Show that an entire function bounded by $|z|^{10/3}$ is cubic

Question: Let $f$ be an entire function such that $|f(z)|\leq1+2|z|^{10/3}$ for all z. Prove that $f$ is a cubic polynomial

Thoughts so far: Using a corollary of Liouville's theorem, we know that we want to show that $|f(z)|\leq a+b|z|^3$ and $|f(z)|\geq a+b|z|^3$ for some constants a and b. We know that within the unit circle $|f(z)|\leq 1+2|z|^{10/3} < 1+2|z|^3$ which gives us an upper bound, while outside of the unit circle we know that $-|f(z)|\geq -1-2|z|^{10/3} \implies |f(x)| \geq |-1-2|z|^{10/3}| = |2|z|^{10/3}--1|$ (by triangle inequality) $\geq 2|z|^{10/3}-1 > 2|z|^3-1$, which provides an lower bound of three, which by the corollary of Liouville's theorem implies that f(z) must be cubic. However, this proof makes me quesy because I feel that the upper and lower limits were chosen arbitrarily and could be any such function with a power less than $\frac{10}{3}%$, which makes me feel rather frustrated. Furthermore, this also leads me to believe that this is not a constructive line of thought for this problem.

Thank you in advance for any help that you may provide.

The general form of this classic problem is the following proposition:

If $f$ is an entire function satisfying $|f(z)| \le A + B|z|^k$ for some positive constants $A,B$ and some nonnegative integer $k$, then $f$ is a polynomial of degree at most $k$.

I'll prove this proposition in a moment, by induction on $k$. Note that if the proposition is true, then it implies the following theorem:

If $f$ is an entire function satisfying $|f(z)| \le A + B|z|^\gamma$ for some positive constants $A,B,\gamma$, then $f$ is a polynomial of degree at most $\lfloor\gamma\rfloor$.
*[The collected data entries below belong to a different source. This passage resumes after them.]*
[HISS] O vacancy with one extra H atom near the interface between (001)-oriented bixbyite In2O3 and an amorphous Al2O3 overlayer, 0.1 Å into the amorphous Al2O3 from interface 1 (remark: one site in one model; shallow levels aren't counted; the passivant doesn't stay bonded at the defect): stable charge with the Fermi level at the VBM of bixbyite In2O3 = 3 e, stable charge with the Fermi level at the CBM of bixbyite In2O3 = 1 e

Formula; Space group; Functional; Remark; Site magnetic moment (max.) [μ_B]; μ_0M_s [T]
WMo₂O₈; C2/m; r²SCAN+U+rVV10; the magnetic order is undecided; 0.75; 0.16
Sr₇Cu₁₆SnO₂₄; Pmm2; r²SCAN+U; -; 0.59; 0.00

a decadic logarithm of the kinetic constant for passing over the barrier, k in s⁻¹, at 700 °C of 6.6. The reaction H* + H* → H2(g) (recombinative desorption) at the two atoms of one dimer (Si-H and Si-H) on H-passivated Si0.75Ge0.25(001)-(2×1) strained to the Si lattice constant (−1.0%) (2.36 nm² cell) was studied in transition-state theory on ωB97M-V//r2SCAN+rVV10 with a CCSD(T) cluster correction (remark: r2SCAN+rVV10 missed its lab check on barriers; one random arrangement of the alloy), where its decadic logarithm of the kinetic constant for passing over the barrier, k in s⁻¹, at 400 °C equals -8.0, its decadic logarithm of the kinetic constant for passing over the barrier, k in s⁻¹, at 600 °C equals -3.1, its decadic logarithm of the kinetic constant for passing over the barrier, k in s⁻¹, at 800 °C equals 0.0 and its decadic logarithm of the kinetic constant for passing over the barrier, k in s⁻¹, at 1000 °C equals 2.1. Within transition-state theory on r2SCAN+rVV10, the reaction MoO2Cl* → MoO2* + Cl* (further dissociation; following MoO2Cl2 → MoO2Cl* + Cl*; the grafted Mo is bonded to three Pt of the surface) on unpassivated Pt(111) surface (1.07 nm² cell) (remark: not checked against measurements; its electronic state is in doubt) is found to have a decadic logarithm of the kinetic constant for passing over the barrier, k in s⁻¹, at 100 °C of 3.4, a decadic logarithm of the kinetic constant for passing over the barrier, k in s⁻¹, at 200 °C of 5.4, a decadic logarithm of the kinetic constant for passing over the barrier, k in s⁻¹, at 300 °C of 6.7 and a decadic logarithm of the kinetic constant for passing over the barrier, k in s⁻¹, at 400 °C of 7.6. The reaction Mg (adatom) + Al (top layer) → Mg (top layer) + Al (adatom) (an adatom's exchange into the top layer) on AlAs(110) clean surface (1.36 nm² cell) was studied in transition-state theory on rev-vdW-DF2//r2SCAN+rVV10 (remark: not checked against measurements; its electronic state is in doubt), where its decadic logarithm of the kinetic constant for passing over the barrier, k in s⁻¹, at 400 °C equals -0.9, its decadic logarithm of the kinetic constant for passing over the barrier, k in s⁻¹, at 550 °C equals 1.6 and its decadic logarithm of the kinetic constant for passing over the barrier, k in s⁻¹, at 700 °C equals 3.3. Within transition-state theory on r2SCAN+rVV10, the ligand transfer O* + COCl2 → O-COCl* + Cl*, which hands Cl to a top Zn atom (originally bonded to 3 O) on bare wurtzite ZnO(10-10) (1.34 nm² cell) (remark: not checked against measurements) is found to have a log10 of the rate constant (s⁻¹) from the adsorbed state at 150 °C of 11.5, a log10 of the rate constant (s⁻¹) from the adsorbed state at 250 °C of 11.6 and a log10 of the rate constant (s⁻¹) from the adsorbed state at 350 °C of 11.7. The etch step *AgCl + *Cl → AgCl2(g) (the Ag is an adatom, and takes Cl from the terrace) on Ag(111) with a terrace Cl density of 0.9 per nm² (1.15 nm² cell) was studied in transition-state theory on r2SCAN+rVV10 (remark: not checked against measurements; the products lie above the transition state; the saddle may be that of another motion), where its decimal logarithm of the rate constant for surmounting the barrier (s⁻¹) at T = 25 °C equals 11.4, its decimal logarithm of the rate constant for surmounting the barrier (s⁻¹) at T = 250 °C equals 11.9 and its decimal logarithm of the rate constant for surmounting the barrier (s⁻¹) at T = 600 °C equals 12.1. The reaction Cl* + H* → HCl(g) (recombinative desorption) at neighbouring atoms of two dimers in one row (Si-Cl and Si-H) on H-terminated Si(001)-(2×1) apart from the reaction site, with one subsurface Ge atom directly below the reaction site (2.36 nm² cell) was studied in transition-state theory on r2SCAN+rVV10 (remark: this method missed its lab check on barriers; the products lie above the transition state), where its decadic logarithm of the kinetic constant for passing over the barrier, k in s⁻¹, at 400 °C equals -8.2, its decadic logarithm of the kinetic constant for passing over the barrier, k in s⁻¹, at 600 °C equals -3.1, its decadic logarithm of the kinetic constant for passing over the barrier, k in s⁻¹, at 800 °C equals 0.1 and its decadic logarithm of the kinetic constant for passing over the barrier, k in s⁻¹, at 1000 °C equals 2.3. Within transition-state theory on HSE06-D3(BJ)//r2SCAN+rVV10, the reaction O-H* + O-Zr(C5H5)(NMe2)2* → (O)2Zr(C5H5)(NMe2)* + HNMe2 (later ligand exchange; following O-H* + ZrCp(NMe2)3 → O-Zr(C5H5)(NMe2)2* + HNMe2; the grafted Zr is bonded to two O of the surface) on hydroxylated monoclinic ZrO2(-111) with 4.5 bridging OH/nm² (1.33 nm² cell) (remark: r2SCAN+rVV10 missed its lab check on barriers; a higher saddle may lie on the way; may be largely strain) is found to have a decadic logarithm of the kinetic constant for passing over the barrier, k in s⁻¹, at 100 °C of 4.3, a decadic logarithm of the kinetic constant for passing over the barrier, k in s⁻¹, at 200 °C of 6.2, a decadic logarithm of the kinetic constant for passing over the barrier, k in s⁻¹, at 300 °C of 7.4 and a decadic logarithm of the kinetic constant for passing over the barrier, k in s⁻¹, at 400 °C of 8.3. Within transition-state theory on HSE06-D3(BJ)//r2SCAN+rVV10, the reaction HfCl4 → HfCl3* + Cl* (dissociative adsorption) on Cu2O(111) clean surface (1.24 nm² cell) (remark: r2SCAN+rVV10 missed its lab check on barriers; the reference surface relaxed to a lower form) is found to have a log10 of the rate constant in s⁻¹ from the adsorbed state at 100 °C of 7.2, a log10 of the rate constant in s⁻¹ from the adsorbed state at 200 °C of 8.5, a log10 of the rate constant in s⁻¹ from the adsorbed state at 300 °C of 9.4 and a log10 of the rate constant in s⁻¹ from the adsorbed state at 400 °C of 10.0. Within transition-state theory on ωB97M-V//r2SCAN+rVV10, the ligand transfer O* + NbF5 → O-NbF4* + F*, which hands F to a top Ti atom (originally bonded to 5 O) on bare anatase TiO2(101) surface (1.55 nm² cell) (remark: not checked against measurements; a higher saddle may lie on the way) is found to have a log10 of the rate constant (s⁻¹) from the adsorbed state at 150 °C of 6.9, a log10 of the rate constant (s⁻¹) from the adsorbed state at 250 °C of 8.0 and a log10 of the rate constant (s⁻¹) from the adsorbed state at 350 °C of 8.7. The reaction O-H* + ZnMe2 → O-ZnMe* + CH4 (first ligand exchange) on hydroxylated bixbyite In2O3(111), with 3.4 bridging OH per nm² (1.78 nm² cell) was studied in transition-state theory on ωB97M-V//r2SCAN+rVV10 (remark: r2SCAN+rVV10 missed its lab check on barriers), where its base-10 logarithm of the rate constant (s⁻¹) at 400 °C, with an intermediate as the initial state equals 6.2. Within transition-state theory on rev-vdW-DF2//r2SCAN+rVV10, the etch step *ReF + *F → ReF2(g) (the Re is an adatom, and takes F from the terrace) on Re(0001) with 3.8 F per nm² on its terrace (1.05 nm² cell) (remark: not checked against measurements; the products lie above the transition state) is found to have a decimal logarithm of the rate constant for surmounting the barrier (s⁻¹) at T = 25 °C of 4.4, a decimal logarithm of the rate constant for surmounting the barrier (s⁻¹) at T = 250 °C of 8.1 and a decimal logarithm of the rate constant for surmounting the barrier (s⁻¹) at T = 600 °C of 10.0. Within transition-state theory on RPBE//r2SCAN+rVV10, the reaction F* + H* → HF (ligand's removal by adsorbed hydrogen; following HF → F* + H*) on unpassivated Mo(110) surface (1.12 nm² cell) (remark: not checked against measurements; the products lie above the transition state) is found to have a decadic logarithm of the kinetic constant for passing over the barrier, k in s⁻¹, at 100 °C of -7.6, a decadic logarithm of the kinetic constant for passing over the barrier, k in s⁻¹, at 200 °C of -3.0, a decadic logarithm of the kinetic constant for passing over the barrier, k in s⁻¹, at 300 °C of -0.1 and a decadic logarithm of the kinetic constant for passing over the barrier, k in s⁻¹, at 400 °C of 2.0. The etch step *IrF3 + *F → IrF4(g) (the Ir is an adatom, and takes F from the terrace) on Ir(111) with a terrace F density of 1.0 per nm² (1.02 nm² cell) was studied in transition-state theory on RPBE//r2SCAN+rVV10 (remark: not checked against measurements; a higher saddle may lie on the way; a structure isn't fully relaxed; the products lie above the transition state), where its decimal logarithm of the rate constant for surmounting the barrier (s⁻¹) at T = 25 °C equals -1.7, its decimal logarithm of the rate constant for surmounting the barrier (s⁻¹) at T = 250 °C equals 4.4 and its decimal logarithm of the rate constant for surmounting the barrier (s⁻¹) at T = 600 °C equals 7.6.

{"formula": "ThCo3", "sg": "Cmcm", "case": "(041) surface", "xc": "r2SCAN", "work function Φ [eV]": 3.41}
{"formula": "V2O3", "sg": "Ibca", "xc": "r²SCAN+U", "theoretical density [g/cm^3]": 4.78, "measured": "V2O3 (R-3c): density 4.87 g/cm³ (293 K)"}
Q: What does rev-vdW-DF2 give for RbClO<sub>4</sub> (I-42m, #121)?
A: The theoretical minimum vertical gap between the valence and conduction bands is 5.50 eV.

revPBE run on AlSb, (110) film, about 8 Å thick finished: work function φ = 4.78 eV
vdW-DF-cx run on Ni2GeSi (110) surface (Pmm2), 9.1 Å thick finished: work function φ = 4.60 eV
r2SCAN run on rhombohedral Ni3S2 (10-11) surface, 4.1 Å thick finished: work function φ = 4.71 eV
LDA run on Ti2O3 (0001) surface (R-3c), 11.5 Å thick finished: work function φ = 3.42 eV; vs experimental value: Ti2O3 (R-3c): work function = 3.9 eV (single crystal, (10-12) face, UHV cleaved)
r2SCAN run on CuAl2-type NiTa2 (101) surface, 5.8 Å thick finished: work function φ = 4.20 eV
PBEsol run on MnP-type PdSi (010) surface, 5.2 Å thick finished: work function φ = 4.65 eV
PBE run on fcc Ag (111) surface, 16.8 Å thick finished: work function φ = 4.49 eV; vs experimental value: work function = 4.56 eV ((111) face)
r2SCAN run on C49 HfSi2 (110) surface (Cmcm), 3.6 Å thick finished: work function φ = 3.21 eV; vs experimental value: HfSi2 (Cmcm): work function = 4.51 eV (298 K)
PBEsol run on VTiO4 (100) surface (I-4m2), 5.7 Å thick finished: work function φ = 4.69 eV
PBEsol run on GaInLi3 (11-20) surface (R3m), 11.5 Å thick finished: work function φ = 3.93 eV
PBE run on GaInNSb (11-20) surface (P3m1), 5.8 Å thick finished: work function φ = 4.51 eV
PBE run on W5Mo (Cmmm), (010) surface, 6.8 Å film finished: work function φ = 4.84 eV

[dielectric-dependent PBE0] amorphous Sc₀.₈Si₀.₂O₁.₆ on Ge (remark: a learned potential made the glass; this method failed its lab check): calculated Eg of the dielectric = 6.487 eV
[dielectric-dependent PBE0] amorphous Ti0.8Be0.2O1.1N0.47 on GaN (remark: a learned potential made the glass): calculated Eg of the dielectric = 3.238 eV
[dielectric-dependent PBE0] amorphous Tm₀.₉Zn₀.₁O₁.₄₅ on Ge (remark: a learned potential made the glass; this method failed its lab check; 4f levels left out): calculated Eg of the dielectric = 5.379 eV
[dielectric-dependent PBE0] amorphous Mg0.6Ca0.4O1 on 4H-SiC (remark: a learned potential made the glass): calculated Eg of the dielectric = 5.334 eV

Formula, Symmetry, System, Theory, Result, experimental value
titanium dioxide, Fd-3m, (001) plane strained biaxially by +1.5%, DFT (PBE), "energy relative to the unstrained cell 2.035 meV/atom; mean in-plane stress, positive in tension 0.923 GPa", -
Fe3Sn, Fm-3m, -, MS2, magnetic moment 1.67 μB/atom, "Fe3Sn (P63/mmc): saturation moment per atom 1.7 μB (single crystal, 2 K, SQUID magnetometry)"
PBEsol gives Si: the Si(001) surface with 1 As, 2 P and 2 H added, structure 926c9c an energy difference ΔE with respect to the starting configuration of -1.27 eV.

r2SCAN predicts that HfO2: the (−111) surface of monoclinic HfO2 with 1 C, 1 O and 2 H added, structure 25d48f has an energy difference ΔE with respect to the starting configuration of -1.59 eV.

PBEsol predicts that SiO2: α-quartz with 2 N and 1 O added, structure 508d4a has an energy difference ΔE with respect to the starting configuration of -9.54 eV.

PBEsol predicts that Ru: the Ru(0001) surface with 1 O and 2 H added, structure 32d49c has an energy difference ΔE with respect to the starting configuration of -1.33 eV.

(Justification: the inequality with $\gamma$ implies the inequality for $\lfloor\gamma\rfloor+1$, possibly with different constants $A,B$. So $f$ is a polynomial of degree at most $\lfloor\gamma\rfloor+1$. But if it truly had degree $\lfloor\gamma\rfloor+1$, then it would grow faster than $|z|^\gamma$, violating the given inequality; so it actually has degree at most $\lfloor\gamma\rfloor$.)

The base case $k=0$ of the Proposition is simply Liouville's Theorem: a bounded entire function is constant. Suppose the proposition is true for $k-1$, and let $f$ satisfy $|f(z)| \le A+B|z|^k$. Let $g(z) = (f(z)-f(0))/z$, which is also an entire function (its simgularity at $z=0$ is removable). It's easy to check that $|g(z)| \le C + D|z|^{k-1}$ for some positive constants $C,D$ (check separately on $|z|\le1$ and $|z|\ge1$). By the induction hypothesis, $g$ is a polynomial of degree at most $k-1$; since $f(z) = zg(z)+f(0)$, we see that $f$ is a polynomial of degree at most $k$.